Sunday, September 21, 2008

Lost Light - Michael Connelly

You have to give Michael Connelly credit for not writing the same book over and over again. After establishing his Harry Bosch series, he’s made a habit of alternating Bosch novels with stand-alones (although all the stand-alones eventually tie in to some extent with the Bosch novels). Nor is he averse to trying something different within his most successful series. In LOST LIGHT, the ninth Harry Bosch novel, the narration switches from third person to first person, and Bosch is no longer a cop but rather a private detective, having retired from the LAPD. He doesn’t really have a client in this novel.
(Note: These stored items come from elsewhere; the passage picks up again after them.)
Calculated properties

Formula  Space group  System  Method  Remark  E_form [eV]
rhombohedral LiGaS2  R3m  neutral lithium vacancy, 28 atoms per supercell, pure elements as reference  PBE+D3  doubtful: it includes the strain energy of another functional's geometry  3.54
Ge3Si  Cm  neutral Ge vacancy (site 3 of 9), 36-atom cell, Ge-rich  r2SCAN  doubtful: it includes the strain energy of another functional's geometry  3.61
α-Bi2SeO5  -  neutral oxygen self-interstitial, 32 atoms per supercell, pure elements as reference  r2SCAN+D4  -  -0.48
rhombohedral ZrSi5C6  R3  neutral silicon-on-carbon antisite defect (site 2 of 4), 24 atoms per supercell, pure elements as reference  PET-OMat-S (machine-learned potential)  -  2.82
Calculated properties

Sr2Mg2Bi3 in C2/m, #12 by DFT-HSE06 → theoretical electronic band gap 0.47 eV
MnFe2F8 in I-42m by r²SCAN+U → ratio of bulk modulus to shear modulus 3.08, longitudinal sound velocity v_L 6.06 km/s, transverse speed of sound 2.89 km/s, Debye-averaged speed of sound 3.25 km/s, Θ_D 430 K, minimal lattice thermal conductivity (k_min) 1.3 W/(m K)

r2SCAN gives Sr2Ga2Al (space group C2/m) a minimum Ga–Ga interatomic distance of 2.51 Å, a d_NN(Ga–Al) of 2.55 Å and a d_NN(Sr–Ga) of 3.31 Å.
r2SCAN+rVV10 gives InSnBi (space group I4mm) a d_NN(In–Sn) of 3.25 Å and a d_NN(Sn–Bi) of 3.38 Å.
r2SCAN+U+rVV10 predicts that Cs3KCo2Cl8 (space group P-3m1) has a d_NN(Co–Cl) of 2.23 Å, a d_NN(K–Cl) of 2.93 Å and a d_NN(Cs–Cl) of 3.29 Å.
r2SCAN gives Na2BaCuV2O8 (space group C2/c) a d_NN(V–O) of 1.69 Å, a d_NN(Cu–O) of 1.94 Å, a d_NN(Na–O) of 2.32 Å and a d_NN(Ba–O) of 2.72 Å.
r2SCAN predicts that Cr3Fe (space group P2/m) has a minimum Cr–Cr interatomic distance of 2.48 Å and a minimum Fe–Fe interatomic distance of 2.51 Å.
r2SCAN predicts that Ti4NbRu3 (space group Pmmm) has a d_NN(Ti–Ru) of 2.61 Å and a d_NN(Ti–Nb) of 2.69 Å.
r2SCAN gives La5Cu4Zn (space group P4/mmm) a d_NN(La–Cu) of 3.16 Å and a d_NN(La–Zn) of 3.23 Å.
r2SCAN gives Ba2Ni4Ga3Ge (space group P-4m2) a d_NN(Ni–Ga) of 2.37 Å, a d_NN(Ni–Ge) of 2.39 Å and a d_NN(Ba–Ni) of 3.44 Å.
r2SCAN+rVV10 gives LaInS2 (space group P63/mmc) a d_NN(La–S) of 2.89 Å and a d_NN(In–S) of 3.25 Å.
r2SCAN gives Ba2Rh3PdSn4 (space group P-4m2) a d_NN(Pd–Sn) of 2.68 Å, a d_NN(Rh–Sn) of 2.68 Å and a d_NN(Ba–Rh) of 3.50 Å.
r2SCAN gives YNi10Si2 (space group P4/nmm) a d_NN(Ni–Si) of 2.29 Å, a minimum Ni–Ni interatomic distance of 2.36 Å and a d_NN(Y–Ni) of 2.87 Å.
r2SCAN gives HfTiCSb (space group P63mc) a d_NN(Ti–C) of 2.21 Å, a d_NN(Hf–C) of 2.27 Å and a d_NN(Ti–Sb) of 2.87 Å.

Instead he’s working for himself, trying to solve a case in which he was involved four years earlier, the murder of a young woman that eventually tied in with a daring armed robbery that netted two million dollars being used in the making of a movie.
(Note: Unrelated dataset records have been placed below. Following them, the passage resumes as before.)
trigonal Ge₂Sb₂Te₅(0001)/orthorhombic ZnSiN₂(010) interface
functional: r2SCAN+rVV10
work of separation: 0.45 J m-2
d_min (film–substrate): 2.80 Å
interfacial dipole shift: -0.79 eV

First-principles data

[v2-sregTM] Al3CuFe2 (P4/mmm): electronic density of states near the Fermi level (within about 0.4 eV) = 0.825 states/eV per atom, largest local magnetic moment (spin contribution) = 0.026 Bohr magnetons
[PET-OMAD-S (machine-learned potential)] Cs5AuAs2 (R-3m): heat of formation = -0.4 eV per atom
[DFT (LDA)] Ni3B(100) slab (Cmcm), film 6.8 angstroms in thickness (remark: doubtful: it includes the strain energy of another functional's geometry): surface formation energy = 3.2 J/m2
[DFT-PBEsol] AlGa3N2P2 (P3m1), Se substitutional on N (next to 1 Al and 3 Ga), 1/8 substitution: substitution energy E_sub = 0.5 eV
[AM05] Al3Ni2Y (P6/mmm): electronic density of states near the Fermi level (within about 0.4 eV) = 0.468 states/eV per atom
[hybrid DFT (HSE06)] Ir5Ta (Cmmm), neutral antisite Ir on the Ta sublattice, calculated in a cell of 36 atoms: electronic density of states near the Fermi level (within about 0.4 eV) = 0.565 states/eV per atom
[DFT (r2SCAN)] Sc2CoAs (Amm2): cell length a = 3.885 Å, length of lattice vector b = 3.595 Å, length of lattice vector c = 9.921 Å, mass density = 5.364 g/cm^3, avg. NN distance r_NN = 2.594 Å, minimum atomic pair distance r_min = 2.486 Å
[DFT-PBEsol] Zn2Pu (Fd-3m): cell length a = 7.530 Å, mass density = 11.66 g/cm^3, avg. NN distance r_NN = 2.816 Å, mean bond length at the Zn site for 6-fold coordination = 2.662 Å; vs measured: a = 7.76 Å (Cu2Mg type, Pu-rich), density 10.54 g/cm³ (Cu2Mg type, from X-ray cell)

crystal; space group; case; theory; result; lab value
NaInAsH; P6_3mc, #186; -; hybrid DFT (HSE06); "a-axis lattice constant 4.224 angstrom; unit-cell edge length c 11.14 angstrom; mass per unit volume 4.122 g/cm^3; average nearest-neighbour interatomic distance 2.209 angstrom"; -
TiPtNi2Si4; Pm, #6; -2% uniaxial strain along [001]; DFT (r2SCAN); "a-axis lattice constant 5.447 angstrom; unit cell dimension b 3.448 angstrom; unit-cell edge length c 5.827 angstrom; mass per unit volume 7.174 g/cm^3; average nearest-neighbour interatomic distance 2.340 angstrom; shortest Si–neighbor distance in the first coordination shell 2.268 angstrom"; -
post-perovskite magnesium metagermanate; Cmcm, #63; at 2 GPa; hybrid DFT (HSE06); "a-axis lattice constant 2.796 angstrom; unit cell dimension b 9.296 angstrom; unit-cell edge length c 6.897 angstrom; mass per unit volume 5.370 g/cm^3; average nearest-neighbour interatomic distance 1.920 angstrom; shortest O–neighbor distance in the first coordination shell 1.889 angstrom"; MgGeO3 (ilmenite, R-3) at ambient pressure: density 4.97 g/cm³
BaRuGeO6; P312, #149; -; DFT (r2SCAN); "a-axis lattice constant 5.109 angstrom; unit-cell edge length c 5.744 angstrom; mass per unit volume 5.206 g/cm^3; average nearest-neighbour interatomic distance 1.988 angstrom"; -
α-NbO2; I41/a; -; hybrid DFT (HSE06); "a-axis lattice constant 13.71 angstrom; unit-cell edge length c 5.936 angstrom; mass per unit volume 5.946 g/cm^3; average nearest-neighbour interatomic distance 1.947 angstrom; shortest Nb–neighbor distance in the first coordination shell 1.913 angstrom; longest Nb–X distance (X = first-shell neighbor) 2.166 angstrom"; a = 13.7, c = 5.987 Å (low-temperature tetragonal, 298 K), density 5.9 g/cm³ (single crystal, 293 K)
Bi2AlS4I; C2/m, #12; -; DFT (r2SCAN); "a-axis lattice constant 12.16 angstrom; unit cell dimension b 3.832 angstrom; unit-cell edge length c 10.22 angstrom; mass per unit volume 5.494 g/cm^3; average nearest-neighbour interatomic distance 2.609 angstrom; conventional unit cell angle β 117.2 °"; -
Pb3ZrTiRuO9; Amm2, #38; +2.4% biaxial strain in the (100) plane; DFT (r2SCAN); "a-axis lattice constant 3.958 angstrom; unit cell dimension b 5.824 angstrom; unit-cell edge length c 17.68 angstrom; mass per unit volume 8.195 g/cm^3; average nearest-neighbour interatomic distance 2.047 angstrom; shortest Zr–neighbor distance in the first coordination shell 2.023 angstrom"; -
Ag7Cu2; I4/mmm, #139; -; DFT (r2SCAN); "a-axis lattice constant 2.851 angstrom; unit-cell edge length c 35.48 angstrom; mass per unit volume 10.16 g/cm^3; average nearest-neighbour interatomic distance 2.747 angstrom"; -
FePdB2; Imma, #74; spins ferromagnetic; DFT-PBEsol; "a-axis lattice constant 2.990 angstrom; unit cell dimension b 3.161 angstrom; unit-cell edge length c 15.08 angstrom; mass per unit volume 8.569 g/cm^3; average nearest-neighbour interatomic distance 1.991 angstrom"; -
BaTiBi2; Cmcm, #63; -; DFT (r2SCAN); "a-axis lattice constant 4.983 angstrom; unit cell dimension b 19.36 angstrom; unit-cell edge length c 5.629 angstrom; mass per unit volume 7.379 g/cm^3; average nearest-neighbour interatomic distance 2.967 angstrom"; -
NiPt; P2/m, #10; +3% uniaxial strain along [001]; DFT-PBEsol; "a-axis lattice constant 6.378 angstrom; unit cell dimension b 2.650 angstrom; unit-cell edge length c 9.253 angstrom; mass per unit volume 16.17 g/cm^3; average nearest-neighbour interatomic distance 2.557 angstrom; shortest Pt–neighbor distance in the first coordination shell 2.526 angstrom"; -
Sc4AsTe4; I4/m, #87; -; DFT (r2SCAN); "a-axis lattice constant 9.064 angstrom; unit-cell edge length c 5.924 angstrom; mass per unit volume 5.221 g/cm^3; average nearest-neighbour interatomic distance 2.763 angstrom"; -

DFT results

| Formula | Symmetry | System | Method | Lowest optical phonon at the zone centre (negative if imaginary) [cm⁻¹] |
|---|---|---|---|---|
| trigonal Sc2Ge2Te5 | P-3m1 | (0001) plane strained biaxially by -3% | rVV10 | 35.55 |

Of course, if you’ve read Connelly’s work before, you know things are going to get even more complicated than that before Bosch untangles everything. The FBI gets involved. There’s a terrorism angle. Bosch wrestles with some personal dilemmas. While all this is going on, Connelly gradually peels back the numerous layers of plot, throwing in some particularly ingenious twists, until he comes to a satisfying conclusion.

I think I like third person cop Bosch a little better than first person PI Bosch, but either way the books are top-notch, and LOST LIGHT is no exception. It ends in such a way that I want to read the next book in the series right away, but I’m probably going to hold off for a while so that I won’t get burned out on the series like I did a couple of years ago.

4 comments:

Randy Johnson said...

Good book.
Were you aware that Elvis Cole appeared in this novel, unnamed of course? Just as Harry Bosch was in The Last Detective.

James Reasoner said...

Yeah, I figured that unnamed private eye had to be somebody, and Elvis Cole was my chief suspect. Thought I remembered reading something about that little crossover. I haven't read any of the Elvis Cole books, but I've read Crais's stand-alones and liked them. I plan to get to the Cole books soon.

Gary Dobbs/Jack Martin said...

The first person suits the PI story better and of course its in the tradition OF Chandler. Are there any well know PI series. With the exclusion of the maltese falcon are there any well know PI series in the third person?

James Reasoner said...

Probably the most prominent PI series told in third person is the Mike Shayne series. I'm sure there were others, but none that ran so long or so successfully.